‘S’lach li’ are the polite words you say to someone before asking a question or requesting something. This is the way you speak to a man. Unlike in English, where any request or command (the imperative form we discussed yesterday) is identical to all pronouns, in Hebrew each request or command changes according to the person(s) you are talking to. For ‘excuse me’, ‘forgive me’ or ‘pardon me’ said to a man you say: s’lach li; to a woman: sil•chi li; and to plural (more than one person, either males, females, or a mixed group) you say: sil•choo li.
As an imperative ‘s’lach’ is rare in the Bible and only appears as a request for God’s forgiveness. The biblical expression, ‘s’lach na,’ is actually begging for forgiveness. You don’t want to use this form when you speak with people.
“The Lord is long suffering, and of great mercy, forgiving iniquity and transgression, and by no means clearing the guilty, visiting the iniquity of the fathers upon the children to the third and fourth generation. ‘Pardon, I beseech you, the iniquity of this people according to the greatness of your mercy, and as you have forgiven this people, from Egypt until now’”
This verb is derived from the noun s’li•cha, which means forgiveness or repentance. The word s’li•cha is both requesting forgiveness and the actual act of forgiving.
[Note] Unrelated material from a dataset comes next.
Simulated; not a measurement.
{"formula": "Y5Ru4Sn", "space_group": "P4/mmm", "property": "electric field gradients and quadrupole couplings", "method": {"name": "r²SCAN", "program": "dft", "known_error": "In our tests on 74 crystals, 83 quadrupole couplings of various elements lay typically 10% from the measured ones, and within 25% four times in five, though small ones can be far off."}, "notes": ["The gradients are for atoms at rest. Vzz is the tensor's principal value of largest size. A coupling is the size of eQVzz/h, for the isotope's tabulated quadrupole moment Q (Stone, IAEA, INDC(NDS)-0833, 2021). A site's number counts its element's sites in the structure's order.", "Spin–orbit coupling is left out, which can move the gradients at and beside Sn. In our tests it moved some heavy elements' by next to nothing, and Bi's in Bi₂Se₃ by over half."], "caution": "Some of these results are doubtful; see the notes after them.", "values": {"sites": {"Y1": {"Vzz_1e21_V_per_m2": 1.07, "asymmetry": 0.0}, "Y2": {"Vzz_1e21_V_per_m2": 0.4, "asymmetry": 0.0}, "Y3": {"Vzz_1e21_V_per_m2": 1.52, "asymmetry": 0.0}, "Ru1": {"Vzz_1e21_V_per_m2": -0.75, "asymmetry": 0.0, "Vzz_axis": "along c", "isotope": "101Ru", "quadrupole_coupling_size_MHz": 8.39, "highest_NQR_line_MHz": 2.52}, "Ru2": {"Vzz_1e21_V_per_m2": 4.17, "asymmetry": 0.0, "Vzz_axis": "along c", "isotope": "101Ru", "quadrupole_coupling_size_MHz": 46.4, "highest_NQR_line_MHz": 13.9}, "Sn": {"Vzz_1e21_V_per_m2": -12.0, "asymmetry": 0.0}}}, "structure": {"cell": {"a": 3.432, "c": 17.789}, "sites": [["Y", "1a", 0, 0, 0], ["Y", "2g", 0, 0, 0.1885], ["Y", "2g", 0, 0, 0.3753], ["Ru", "2h", 0.5, 0.5, 0.0952], ["Ru", "2h", 0.5, 0.5, 0.2861], ["Sn", "1d", 0.5, 0.5, 0.5]], "relaxed_in": "r²SCAN", "starting_structure": "a calculated one from the Alexandria database"}, "ground_state": {"method": "r²SCAN", "program": "dft", "energy_above_hull_meV_per_atom": 62, "magnetic_order": "none"}, "notes_on_the_results": {"notes": ["At Ru1, a coarser mesh of k-points changes the gradient by 8%.", "By Löwdin's projections, Ru1's d orbitals hold 7.57 electrons, and dxy + dx²−y² − (dxz + dyz)/2 − dz² is +0.02, with z along the axis of Vzz; Ru2's d orbitals hold 7.55 electrons, and dxy + dx²−y² − (dxz + dyz)/2 − dz² is −0.05, with z along the axis of Vzz. These counts move charge from anions to cations, so they compare only between sites with like neighbours, and to about 0.03 electron. A positive imbalance makes Vzz more positive, but uneven p orbitals, which aren't counted, often outweigh it.", "At Y1, Y2, Y3 and Sn, a coarser mesh of k-points may change the gradient by up to a quarter, or by 0.04 × 10²¹ V/m² where it is small."]}, "run_times": {"this_property": ["r²SCAN single point with electric field gradients (10 atoms, 1,944 k-points): 12 s on 16 vCPUs (AMD EPYC).", "r²SCAN single point with electric field gradients (10 atoms, 900 k-points): 60 s on 4 vCPUs (Intel Xeon).", "r²SCAN single point (10 atoms, 392 k-points): 53 s on 4 vCPUs (Intel Xeon).", "Together these used 11 vCPU-minutes."]}}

This word appears only twice in the Old Testament:
“But there is forgiveness with you, that you may be feared”
“To the Lord our God belong mercy and forgiveness, for we have rebelled against him”
As a verb and imperative, it appears 50 more times.
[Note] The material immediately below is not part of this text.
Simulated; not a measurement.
{"formula": "Ba2LaAg5O6", "space_group": "C2/m", "property": "spin–orbit splittings at the band edges", "method": {"name": "r²SCAN with spin–orbit coupling", "program": "dft", "known_error": "In our tests on 11 semiconductors with no atom heavier than tellurium, r²SCAN's split-off energies were typically 5% under the measured ones (in Carrier and Wei, arXiv:cond-mat/0403409), while its gaps are usually too narrow, and its spin splittings have had only one test against measurement (Sakano et al., arXiv:1205.3005)."}, "notes": ["The bands, and so the gap, were made self-consistent with spin–orbit coupling, with no atom moved.", "The crystal has an inversion, which with time reversal keeps every level twofold, so no band's spins are split.", "Coordinates of k are in the reciprocal axes of the conventional cell.", "The remaining notes are on the crystal's structure and ground state.", "r²SCAN puts Cu's and Ag's filled d levels too high, so such a compound's gap is typically 0.8 to 1.5 eV too narrow, and can close."], "structure": {"cell": {"a": 12.708, "b": 3.675, "c": 10.502, "beta": 103.43}, "sites": [["Ag", "2a", 0, 0, 0], ["Ag", "4i", 0.0208, 0, 0.7547], ["Ag", "4i", 0.3405, 0, 0.0597], ["Ba", "4i", 0.276, 0, 0.6986], ["La", "2d", 0, 0.5, 0.5], ["O", "4i", 0.1105, 0, 0.4394], ["O", "4i", 0.1548, 0, 0.1088], ["O", "4i", 0.3756, 0, 0.2887]], "relaxed_in": "r²SCAN", "starting_structure": "a calculated one from the Open Quantum Materials Database"}, "values": {"r²SCAN_gap_without_the_coupling_eV": 1.23, "r²SCAN_gap_with_the_coupling_eV": 1.22, "valence_top_at": "near k = (1, 0.06, −0.5)", "conduction_bottom_at": "Γ", "valence_spin_splitting_meV": 0, "valence_spin_splitting_coefficient_α_eV_Å": 0, "conduction_spin_splitting_meV": 0, "conduction_spin_splitting_coefficient_α_eV_Å": 0}, "ground_state": {"method": "r²SCAN", "program": "dft", "energy_above_hull_meV_per_atom": 91, "magnetic_order": "none"}, "notes_on_the_results": {"notes": ["Without the coupling, neither edge is a threefold level that lies clear of the other bands, so no split-off energy is given."]}, "run_times": {"this_property": ["r²SCAN+SOC single point with band energies (14 atoms, 48 k-points, with a search for the band edges over many further k-points): 24 s on 16 vCPUs (AMD EPYC)."]}}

Being a major canon of Christianity, se•li•cha receives a good representation in the New Testament, though the word translates in many similar ways such as ‘remission,’ and ‘reconciliation.’ All in all, the word is mentioned 58 times in the New Testament, most of which is in various verb forms.
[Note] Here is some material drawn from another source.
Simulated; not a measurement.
{"formula": "Nb10Si7", "space_group": "P-31m", "property": "surface energy and work function", "of": {"face": "(0 0 0 1)", "terminations": ["Nb2Si, with 3 Si at 1.32 Å beneath it as cut", "3 Si, with 3 Nb at 0.10 Å beneath it as cut"]}, "method": {"name": "r²SCAN on a slab", "program": "dft", "known_error": "In our r²SCAN tests, work functions were 0.2 eV too low on average and up to 0.7 (37 faces of 16 crystals), and five elements' mean surface energies within 21% of measurement; compounds' are untested."}, "notes": ["The surface stress is rough: in our test on one face of a metal, it went from 0.8 to 1.9 N/m with the mesh and the thickness.", "The cut breaks 29.4 Nb–Si (2.46 to 2.91 Å) and 27.4 Nb–Nb (2.66 to 3.47 Å) bonds per nm², for the two new faces together.", "The slab's two sides differ, so its energy and stress are their means, and any pair of numbers is in the order of the terminations.", "The slab is bare and stoichiometric. A learned potential (PET-OMat) chose its cut and starting positions, from which r²SCAN relaxed it, with its middle held. A reconstruction may have been missed, and no other thickness was tried."], "structure": {"cell": {"a": 7.682, "c": 5.315}, "sites": [["Nb", "2c", "1/3", "2/3", 0], ["Nb", "2d", "1/3", "2/3", 0.5], ["Nb", "6k", 0.2616, 0, 0.2664], ["Si", "1a", 0, 0, 0], ["Si", "6k", 0.3929, 0, 0.7518]], "relaxed_in": "r²SCAN", "starting_structure": "a guess, made by putting other elements into another crystal's structure, and relaxing or resizing it with learned potentials", "slab": {"atoms": 34, "thickness_A": 10.6, "surface_cell": {"a": 7.68, "b": 7.68, "gamma": 120.0}}}, "values": {"mean_surface_energy_J_per_m2": 2.23, "work_function_eV": [3.64, 4.45], "mean_tensile_surface_stress_averaged_over_directions_N_per_m": 3.2, "outer_atoms_move_out_from_slab_middle_A": [{"Nb": -0.1, "Si": 0.12}, {"Si": -0.06}]}, "ground_state": {"method": "r²SCAN", "program": "dft", "energy_above_hull_meV_per_atom": 47, "magnetic_order": "none"}, "notes_on_the_results": {"notes": ["Another cut of this face gives 2.22 J/m².", "Another cut of this face gives 2.17 J/m²."]}, "run_times": {"this_property": ["The learned potential PET-OMat, first guess at the structure, which DFT may not use (17 atoms): 7 s on 4 vCPUs (Intel Xeon).", "The learned potential PET-OMat, screening and relaxations of candidate slabs, 3 runs (at most 112 atoms): from 80 s (1 face) to 3.0 min (13 faces) on 16 vCPUs, summing to 6.0 min.", "r²SCAN relaxation in a fixed cell, 5 runs (cell with vacuum): from 23 s (34 atoms, 25 k-points, 6 steps) to 55 s (68 atoms, 15 k-points, 7 steps) on 16 vCPUs, summing to 3.3 min.", "r²SCAN single point, 9 runs: from 15 s (34 atoms, 64 k-points, cell with vacuum) to 71 s (34 atoms, 520 k-points) on 16 vCPUs, summing to 6.2 min.", "Together these used 4.1 vCPU-hours.", "These runs were for 5 cuts of its faces together."]}}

“…in whom we have our redemption through his blood, the forgiveness of our trespasses, according to the riches of his grace”
When said in plural the word is se•li•chot and is a reference to a collection of biblical verses, prayers and poetic writings focused on requesting forgiveness, mourning over the destruction of the Temple, and a prayer for redemption that is read during the Ten Days of Repentance (the ten days between Rosh Hashana, the Jewish New Year, and Yom Kippur, the Day of Atonement).